Labour’s backbenchers were eager to champion the marginalised and the sorrowful.
Stella Creasy brought up Cameron’s unpopularity with female voters. She ascribed it to his failure to support a possible ban on Page 3. He condones topless modelling, she suggested, ‘because at least it provides jobs for the girls.’
Was that damaging? Definitely. At least on paper. But Creasy’s wording was too ingenious and elaborate. Feminists will toast her indignation but it won’t make them hate Dave one jot more than they hate him already. Nice try. But a waste.
Then came a seasonal intervention from Frank Roy. He may be overweight, under-dressed and a little short of brain-power but what shines forth is the quality of his spirit. Mr Roy’s character produces vibrations wherever he goes. And those vibrations are deeply forlorn.
Here is a man so spectacularly gloomy that he should invite the bureaucrats in Brussels to adopt him as the new European unit of misery: the Roy. As he spoke, the sound of his rasping whisper filled the chamber with several kilo-Roys of gloom. He told everyone that Christmas is already causing him concern. He thinks it may not be wretched enough. Unhappy parents across this failed-state of ours, he said, have already abandoned any hope of cheering up their tear-stricken toddlers on Christmas morn. ‘Why?’ he finished plaintively. That sad syllable alone added a further a mega-Roy of misery to the atmosphere. Dave told him to sod off. Or rather he blamed Labour for wrapping the economy round a tree and leaving the Tories to put it back on the road.

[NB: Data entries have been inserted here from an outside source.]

LiZnSbO4 [I-4] by AM05 => volume 14.3 Å³/atom
ZrWC [P-62m] by PET-OMat-S (machine-learned potential) => volume 13.7 Å³/atom
Li3PSSe3 [Cm] by DFT (LDA) => volume 20.8 Å³/atom
ZnCdAl2Cl8 [P1] by SevenNet-l3i5+D3(BJ) (machine-learned potential) => volume 27.4 Å³/atom
CaZrGeO5 [C2/c] by DFT-PBEsol => volume 13.3 Å³/atom
Mn2PtGe [P4/mmm], under uniaxial strain of -3.6% in the [100] direction by DFT-r2SCAN => volume 14.8 Å³/atom
ScInO2ClBr [Pmm2] by MACE-MPA-0+D3(BJ) (machine-learned potential) => volume 20.0 Å³/atom
LiCuIn2TeSe3 [Cm] by DFT-HSE06 => volume 26.9 Å³/atom
BiSBr [P21/m], +0.8% biaxial strain in the (100) plane by HSE06+D3 => volume 31.2 Å³/atom; vs expt.: unstrained BiSBr (Pnma): volume = 26.00 Å³/atom (diffraction)
Mg3PtAl3Si2 [P-62m] by DFT (LDA) => volume 16.8 Å³/atom
LiAu [P4/nmm], 4 + 4 superlattice by DFT-PBEsol => volume 17.1 Å³/atom
Ti4AuGaC2 [P-6m2] by MS2 => volume 13.6 Å³/atom
ordered Si0.5Ge0.125Sn0.375 [R3m], (0001) in-plane biaxial strain of -1% by PET-OMAD-S (machine-learned potential) => volume 24.9 Å³/atom
NaCaLuH6 [P-6], -1% biaxial strain in the (0001) plane by DFT-r2SCAN => volume 10.6 Å³/atom
ZrTa2Rh9 [P-3m1] by DFT-PBEsol => volume 14.4 Å³/atom
Pd4Au [Immm] by PET-OMAD-S (machine-learned potential) => volume 15.0 Å³/atom
Au4Sn3 [I4/mmm] by DFT-PBEsol => volume 21.0 Å³/atom
SrCoS2O8 [C2/m] by PET-OMat-S (machine-learned potential) => volume 13.7 Å³/atom
Fe5Ru [Cmmm] by PET-OMat-S (machine-learned potential) => volume 12.1 Å³/atom
BaAg2PtSi [I4mm] by r2SCAN+rVV10 => volume 21.7 Å³/atom
AuGeP [P3m1] by SOGGA => volume 16.9 Å³/atom
Al3N2P [I-4m2] by PET-MAD-S 1.6 (machine-learned potential) => volume 13.2 Å³/atom
Cs2ScLuS4 [P-3m1] by PET-MAD-S 1.6+D3(BJ) (machine-learned potential) => volume 26.3 Å³/atom
BaZnS2 [R-3m] by rMS-RPBEl => volume 38.6 Å³/atom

Cameron’s feud with Balls entered fresh territory today. For years, Balls has been able to play Cameron like a yo-ho. Boing! If Balls tweaks his wrist, Cameron goes through the roof. But the magic is deserting him. Cameron made an early jibe about Balls’s ranting response to the Autumn Statement. He called Labour’s high command, ‘Red Ed and Redder Ed.’

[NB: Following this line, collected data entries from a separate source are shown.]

Calculated properties

formula & space group & method & energy of formation [eV per atom] \\
\hline
Ti4InSiC2 & P-6m2 & DFT-PBEsol & -0.82 \\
Computed values

## K2Ag2GeS4 [Fddd, no. 70], (001) facet, 15.5 Å slab
DFT-r2SCAN results
surface energy: 0.2 J/m2

## YRhZn [P-62m, no. 189]
MACE-MPA-0 (machine-learned potential) results
formation energy: -0.7 eV/atom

Computed values

Calculations on Hf10CuSb5 (I422) with DFT-r2SCAN yield an average atomic basin volume of hafnium from Bader analysis of 17.3 Å³, an average atomic basin volume of copper from Bader analysis of 18.4 Å³ and an average atomic basin volume of antimony from Bader analysis of 28.2 Å³.

With DFT-r2SCAN, we obtain for NbMn2B4 (Immm) an average atomic basin volume of niobium from Bader analysis of 10.7 Å³, an average atomic basin volume of manganese from Bader analysis of 9.4 Å³ and an average atomic basin volume of boron from Bader analysis of 8.1 Å³.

Later, while answering a backbencher, Cameron turned to the gesticulating Balls.
‘Extraordinary. He’s at it again. He’s heckling again.’ He could dish it out, said Cameron, but he couldn’t take it. Balls meanwhile was extending his repertoire of manual semantics with a new gesture. His fist, with one digit extended, was being repeatedly thrust towards the bowels of the earth. ‘Going down?’ hazarded Cameron. ‘His career’s going down.’ Ed Balls shook his head. His lips were primly pursed together but he didn’t look convinced.
Cameron and Balls are like two dogs tied up outside Tesco whose straining leashes bring them within an inch of each other’s noses. Long may the snarling continue.